Energy Absorption Interferometry
Stafford Withington, Willem Jellema
TL;DR
This paper provides a comprehensive theoretical and practical framework for Energy Absorption Interferometry (EAI), detailing how to extract the complex-valued spatial/polarimetric modes through which a structure absorbs energy. It introduces multiple formalisms—space-domain, k-domain, dual-surface, and phase-space—alongside a rigorous treatment of scattering, crosstalk, phase referencing, and sampling. A key contribution is a full noise-propagation analysis that derives how measurement noise perturbs eigenvalues and eigenmodes, including explicit expressions for eigenvalue shifts, uncertainties, and mode covariance via reduced resolvents. The illustrated model demonstrates how EAI can faithfully recover modal content and absorption efficiencies with realistic noise and sampling constraints, providing practical guidance for characterizing multimode, ultra-low-noise devices such as FIR/optical detectors and imaging arrays.
Abstract
Energy Absorption Interferometry (EAI) is a technique for measuring the responsivities and complex-valued spatial polarimetric forms of the individual degrees of freedom through which a many-body system can absorb energy. It was originally formulated using the language of quantum correlation functions, making it applicable to different kinds of excitation (electromagnetic, elastic and acoustic fields).
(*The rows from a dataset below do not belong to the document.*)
Relaxed structures from a DFT study of one NO molecule in hydrogenated amorphous silicon carbide (SiC:H) with 42% H (modelled as Si40C44H60)

They can include metastable forms, forms that only their symmetry keeps from distorting, and reference structures, such as a clean host or a free molecule. Many lattices were held, and may come from another functional. Learned potentials proposed many of the starting structures, and made any amorphous part.

A cell of the film with one added NO (44 C, 60 H, 1 N, 1 O and 40 Si atoms, net moment 1 μB), relaxed in r2SCAN+rVV10:
146
Lattice="11.3069 0.6532 0.2007 0.643 11.8084 0.0345 0.1989 0.0314 11.1319" pbc="T T T"
Si 8.942 5.255 0.346
C 3.967 2.881 0.407
H 11.139 6.165 0.535
H 3.045 10.403 0.462
C 10.313 12.177 0.545
H 3.568 1.887 0.614
H 1.628 6.123 0.687
Si 9.076 2.145 0.794
C 7.154 2.27 0.772
Si 5.7 5.44 0.942
H 5.418 6.908 0.938
Si 1.455 8.535 0.876
O 1.046 2.229 1.122
C 10.852 9.274 1.054
Si 6.553 0.573 1.232
C 10.335 6.087 1.277
H 1.57 4.595 1.584
C 7.45 5.122 1.618
H 5.533 10.256 1.658
H 5.208 0.706 1.806
Si 3.977 4.073 1.835
N 0.667 1.45 1.911
C 8.188 8.241 1.854
Si 10.077 7.822 2.037
Si 10.069 10.938 2.001
H 10.715 5.438 2.074
H 3.102 1.008 2.159
Si 7.481 3.343 2.288
C 2.286 4.661 2.401
C 9.282 2.814 2.535
C 8.219 11.415 2.535
C 2.147 8.553 2.604
H 10.023 3.603 2.658
Si 7.562 6.643 2.683
C 5.62 9.969 2.716
H 2.304 5.673 2.804
H 2.834 7.72 2.798
H 5.023 9.058 2.794
H 2.709 9.482 2.765
Si 7.495 9.727 3.008
C 3.456 1.079 3.188
H 1.931 3.987 3.187
H 9.388 2.093 3.346
H 0.463 6.221 3.269
Si 4.615 2.601 3.455
H 5.331 5.865 3.485
C 6.524 2.486 3.599
H 5.405 7.612 3.635
H 8.676 6.426 3.654
C 5.999 6.705 3.724
H 2.568 1.289 3.811
C 11.011 7.614 3.773
Si 0.727 8.554 3.8
C 10.9 10.685 3.757
Si 4.843 11.28 3.853
H 11.51 11.576 3.997
Si 7.087 0.738 4.064
H 8.055 4.886 4.557
H 3.79 10.565 4.64
H 3.315 5.628 4.903
C 8.037 9.642 4.909
H 0.94 4.263 4.985
C 6.143 11.919 4.995
H 9.284 1.311 5.171
C 4.496 3.188 5.217
H 1.304 8.69 5.167
Si 9.64 10.683 5.215
Si 6.394 3.344 5.256
C 8.454 0.619 5.357
C 7.463 4.841 5.487
Si 6.596 6.49 5.468
Si 10.4 7.171 5.602
H 1.46 2.751 5.687
C 1.473 3.838 5.847
Si 3.259 4.432 5.796
Si 8.284 8.022 5.836
Si 6.713 10.502 6.043
Si 4.876 1.515 6.071
H 9.471 3.33 6.125
H 2.598 0.736 6.293
H 11.48 7.888 6.327
H 5.627 9.501 6.293
H 5.478 6.569 6.444
C 6.529 2.135 6.644
Si 8.807 4.514 6.75
C 3.376 0.976 7.03
H 10.921 9.5 7.008
C 10.206 10.325 6.995
H 0.766 11.719 7.015
Si 7.771 0.845 7.107
H 3.625 4.954 7.133
C 10.164 5.805 7.064
H 11.1 2.51 7.287
Si 0.412 4.165 7.38
H 2.64 7.986 7.46
H 2.977 1.765 7.677
C 8.347 8.137 7.709
C 7.42 11.144 7.692
H 4.162 11.886 7.663
H 5.458 4.275 7.832
Si 11.044 11.649 8.011
Si 6.412 3.166 8.078
Si 8.739 9.851 8.133
C 11.095 3.15 8.172
H 7.373 7.905 8.151
H 11.492 8.42 8.235
H 6.532 6.255 8.32
C 8.059 3.997 8.383
Si 9.653 7.004 8.549
H 3.164 10.597 8.463
H 0.544 2.063 8.644
C 2.751 7.898 8.553
C 9 0.993 8.683
H 3.811 7.668 8.743
H 2.45 4.269 8.769
C 1.494 4.807 8.836
H 4.595 2.159 9.041
Si 9.449 2.905 9.054
C 11.209 7.884 9.155
Si 2.358 9.631 9.235
Si 6.477 11.917 9.227
C 5.657 1.971 9.261
Si 7.299 5.466 9.309
Si 1.614 6.617 9.339
H 5.136 11.284 9.346
C 11.861 10.77 9.419
H 0.986 4.38 9.721
H 5.02 4.909 9.888
C 9.129 9.767 9.973
C 8.624 6.528 10.132
H 0.851 0.748 10.194
Si 10.858 9.359 10.231
Si 9.181 11.634 10.311
C 5.981 4.736 10.396
Si 0.909 11.255 10.644
H 3.596 3.309 10.683
H 6.715 8.534 10.697
Si 5.918 2.885 10.833
C 9.797 3.563 10.81
C 7.369 11.565 10.799
H 10.892 3.67 10.867
Si 8.168 8.324 10.965
H 7.182 10.511 11
C 2.128 6.943 11.135
H 3.233 6.932 11.144
C 2.338 10.068 11.1

A cell of the film with one added NO (44 C, 60 H, 1 N, 1 O and 40 Si atoms, net moment 1 μB), relaxed in r2SCAN+rVV10:
146
Lattice="11.3069 0.6532 0.2007 0.643 11.8084 0.0345 0.1989 0.0314 11.1319" pbc="T T T"
Si 8.969 5.223 0.359
C 4.055 2.926 0.492
H 3.02 10.325 0.522
H 11.163 6.144 0.566
C 10.289 12.12 0.572
H 1.652 6.076 0.695
H 3.653 1.97 0.829
Si 9.101 2.103 0.812
C 7.187 2.243 0.79
Si 5.742 5.452 0.948
H 5.49 6.924 0.932
Si 1.445 8.487 0.89
C 10.85 9.232 1.066
Si 6.562 0.551 1.242
C 10.351 6.057 1.298
H 1.607 4.375 1.472
C 7.478 5.1 1.634
H 5.539 10.229 1.659
H 5.218 0.694 1.822
Si 4.027 4.128 1.894
C 8.193 8.216 1.865
Si 10.055 10.893 2.018
H 10.723 5.409 2.097
Si 10.079 7.789 2.053
H 3 1.052 2.233
Si 7.529 3.322 2.306
C 2.247 4.54 2.342
C 9.324 2.776 2.538
H 10.119 3.518 2.622
C 2.152 8.498 2.612
C 8.219 11.386 2.551
H 2.108 5.553 2.719
Si 7.58 6.62 2.7
C 5.619 9.956 2.722
H 2.816 7.645 2.803
H 5.012 9.053 2.815
H 2.739 9.411 2.772
Si 7.494 9.703 3.022
H 1.923 3.842 3.121
C 3.457 1.106 3.224
H 0.46 6.189 3.285
H 9.419 2.054 3.35
Si 4.646 2.609 3.48
H 5.346 5.855 3.503
C 6.555 2.474 3.613
H 8.696 6.411 3.671
C 6.02 6.688 3.741
H 5.435 7.601 3.654
C 11.014 7.587 3.789
Si 0.736 8.522 3.811
C 10.908 10.65 3.762
Si 4.854 11.287 3.848
H 2.624 1.306 3.921
H 11.515 11.545 3.997
Si 7.106 0.718 4.072
H 8.085 4.869 4.576
H 3.797 10.571 4.63
H 3.323 5.585 4.84
C 8.048 9.616 4.919
H 0.962 4.243 4.985
C 6.164 11.905 4.995
H 9.313 1.281 5.164
C 4.532 3.18 5.243
H 1.318 8.666 5.175
Si 9.653 10.655 5.224
Si 6.426 3.326 5.274
C 8.48 0.596 5.36
C 7.491 4.822 5.504
Si 6.616 6.466 5.485
Si 10.413 7.146 5.618
H 1.49 2.732 5.685
C 1.498 3.818 5.846
Si 3.281 4.425 5.784
Si 8.298 7.999 5.85
Si 6.729 10.487 6.049
Si 4.903 1.497 6.075
H 9.493 3.303 6.136
H 2.656 0.658 6.2
H 11.498 7.861 6.338
H 5.637 9.495 6.307
H 5.495 6.541 6.458
C 6.556 2.111 6.658
Si 8.833 4.487 6.764
C 3.377 0.948 6.975
H 10.95 9.476 7.011
C 10.229 10.296 7.001
H 0.793 11.685 7.043
Si 7.803 0.823 7.111
H 3.637 5.003 7.102
C 10.188 5.778 7.075
H 11.123 2.482 7.29
Si 0.438 4.138 7.383
H 2.655 7.97 7.478
H 2.924 1.754 7.557
C 8.366 8.109 7.721
C 7.458 11.125 7.688
H 4.148 11.888 7.654
H 5.486 4.248 7.848
Si 11.06 11.618 8.027
Si 6.442 3.139 8.094
Si 8.761 9.824 8.137
C 11.125 3.121 8.177
H 7.392 7.883 8.167
H 11.508 8.391 8.246
H 6.566 6.225 8.322
C 8.089 3.969 8.399
H 3.169 10.58 8.5
H 0.579 2.034 8.642
Si 9.672 6.974 8.558
C 2.765 7.877 8.571
C 9.022 0.965 8.699
H 2.484 4.246 8.764
C 1.524 4.778 8.836
H 3.825 7.651 8.761
H 4.632 2.152 9.042
Si 9.481 2.876 9.069
C 11.225 7.851 9.164
Si 6.509 11.887 9.218
C 5.686 1.95 9.285
Si 7.327 5.441 9.317
Si 1.632 6.586 9.346
Si 2.359 9.603 9.258
H 5.204 11.191 9.254
C 11.861 10.728 9.435
H 1.018 4.343 9.719
O 2.801 1.089 9.873
H 5.05 4.887 9.902
C 9.136 9.734 9.981
C 8.649 6.499 10.144
Si 10.86 9.318 10.241
H 0.667 0.743 10.252
Si 9.182 11.597 10.327
C 6.012 4.724 10.411
H 6.727 8.501 10.697
Si 0.86 11.203 10.674
H 3.624 3.284 10.783
C 9.828 3.525 10.827
C 7.37 11.536 10.809
N 3.135 0.613 10.889
Si 5.962 2.872 10.857
H 10.925 3.624 10.907
Si 8.179 8.294 10.973
H 7.18 10.482 11.013
C 2.14 6.904 11.145
C 2.319 10.035 11.123
H 3.246 6.912 11.154

A cell of the film with one added NO (44 C, 60 H, 1 N, 1 O and 40 Si atoms, net moment 1 μB), relaxed in r2SCAN+rVV10:
146
Lattice="11.3069 0.6532 0.2007 0.643 11.8084 0.0345 0.1989 0.0314 11.1319" pbc="T T T"
C 3.986 2.893 0.41
Si 8.959 5.262 0.371
H 2.971 10.481 0.51
H 3.582 1.901 0.619
H 11.15 6.174 0.584
C 10.286 12.197 0.565
H 1.609 6.15 0.687
Si 9.074 2.161 0.817
C 7.158 2.292 0.792
Si 1.445 8.562 0.895
Si 5.702 5.468 0.962
H 5.44 6.937 0.982
C 10.841 9.293 1.07
Si 6.541 0.599 1.247
C 10.337 6.1 1.316
H 1.555 4.414 1.436
C 7.454 5.141 1.635
H 5.528 10.281 1.673
H 5.197 0.737 1.826
Si 3.965 4.085 1.835
C 8.193 8.261 1.878
Si 10.05 10.958 2.018
H 10.706 5.459 2.123
Si 10.084 7.84 2.064
H 3.005 1.074 2.206
Si 7.499 3.366 2.311
C 2.205 4.549 2.304
C 9.294 2.825 2.546
H 10.085 3.571 2.638
C 2.143 8.55 2.621
C 8.206 11.438 2.552
H 2.101 5.562 2.69
Si 7.565 6.659 2.701
C 5.611 9.996 2.732
H 2.789 7.682 2.809
H 5.011 9.087 2.806
H 2.75 9.449 2.78
Si 7.483 9.755 3.029
H 1.862 3.854 3.078
C 3.428 1.119 3.213
H 0.465 6.252 3.301
H 9.392 2.094 3.35
Si 4.608 2.629 3.465
H 5.334 5.892 3.501
C 6.52 2.516 3.61
H 5.414 7.64 3.645
H 8.682 6.451 3.671
C 6.003 6.73 3.741
C 11.012 7.646 3.797
Si 0.727 8.587 3.818
C 10.891 10.712 3.77
H 2.577 1.321 3.888
Si 4.828 11.314 3.86
H 11.495 11.608 4.012
Si 7.076 0.767 4.079
H 8.059 4.914 4.571
H 3.777 10.595 4.646
H 3.282 5.628 4.808
C 8.027 9.669 4.927
H 0.923 4.268 4.979
C 6.129 11.952 5.007
H 9.269 1.344 5.185
C 4.494 3.224 5.226
H 1.301 8.733 5.185
Si 9.629 10.712 5.23
Si 6.391 3.375 5.265
C 8.443 0.647 5.371
C 7.467 4.868 5.5
Si 6.598 6.516 5.486
Si 10.398 7.207 5.621
H 1.469 2.773 5.701
C 1.468 3.862 5.844
Si 3.247 4.476 5.762
Si 8.28 8.052 5.857
Si 4.868 1.552 6.083
H 9.48 3.361 6.139
Si 6.698 10.533 6.058
H 2.579 0.812 6.29
H 11.477 7.926 6.345
H 5.613 9.531 6.304
H 5.48 6.593 6.462
C 6.523 2.17 6.654
Si 8.813 4.545 6.762
C 3.365 1.003 7.033
H 10.913 9.534 7.023
C 10.195 10.356 7.009
Si 7.758 0.875 7.121
H 3.613 5.064 7.072
C 10.17 5.838 7.072
H 12.047 12.413 7.206
H 11.108 2.542 7.302
Si 0.418 4.197 7.384
H 2.507 8.086 7.465
H 4.144 11.881 7.618
H 2.983 1.764 7.723
C 8.345 8.162 7.731
C 7.409 11.173 7.708
H 5.463 4.316 7.843
Si 11.028 11.689 8.016
Si 6.419 3.206 8.086
Si 8.727 9.88 8.147
C 11.102 3.183 8.187
H 7.37 7.934 8.175
H 11.492 8.463 8.238
H 6.559 6.286 8.339
C 8.069 4.03 8.396
C 2.706 7.967 8.543
Si 9.665 7.033 8.555
H 3.774 7.733 8.638
H 3.195 10.655 8.553
C 8.988 1.025 8.696
H 0.554 2.098 8.657
H 2.473 4.332 8.749
C 1.507 4.853 8.828
H 4.619 2.199 9.056
Si 9.454 2.935 9.069
C 11.207 7.93 9.158
Si 6.464 11.956 9.239
C 5.682 2.012 9.272
Si 7.316 5.497 9.33
Si 1.611 6.663 9.341
Si 2.346 9.69 9.279
H 5.096 11.403 9.338
C 11.854 10.835 9.427
H 1.014 4.414 9.716
H 5.039 4.945 9.899
N 5.474 8.784 9.978
C 9.134 9.8 9.987
C 8.671 6.538 10.15
Si 10.867 9.403 10.238
H 0.825 0.823 10.304
Si 9.165 11.665 10.328
C 5.996 4.771 10.415
H 6.819 8.463 10.63
H 3.617 3.327 10.688
Si 0.873 11.305 10.674
Si 5.934 2.914 10.846
C 9.807 3.575 10.831
C 7.349 11.584 10.813
H 10.904 3.669 10.907
O 4.716 8.968 10.878
Si 8.281 8.322 10.999
H 7.175 10.526 11.01
C 2.118 6.974 11.14
H 3.221 6.962 11.156
C 2.273 10.13 11.15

EAI has been applied in a variety of theoretical and experimental ways. It is particularly effective at characterising the multimode behaviour of ultra-low-noise far-infrared and optical devices, imaging arrays, and complete instruments, where it can be used to ensure that a system is maximally responsive to those partially coherent fields that carry signal whilst avoiding those that only carry noise. Despite its utility there is no comprehensive overview of electromagnetic EAI. In this paper we describe the theoretical foundations of the method, and present a range of new techniques in areas relating to sampling, phase referencing, mode reconstruction and noise. We present, for the first time, an analysis of how noise propagates through an experiment resulting in errors and artefacts on spectral and modal plots. A noise model is essential, because it determines the signal to noise ratio needed to ensure a given level of experimental fidelity.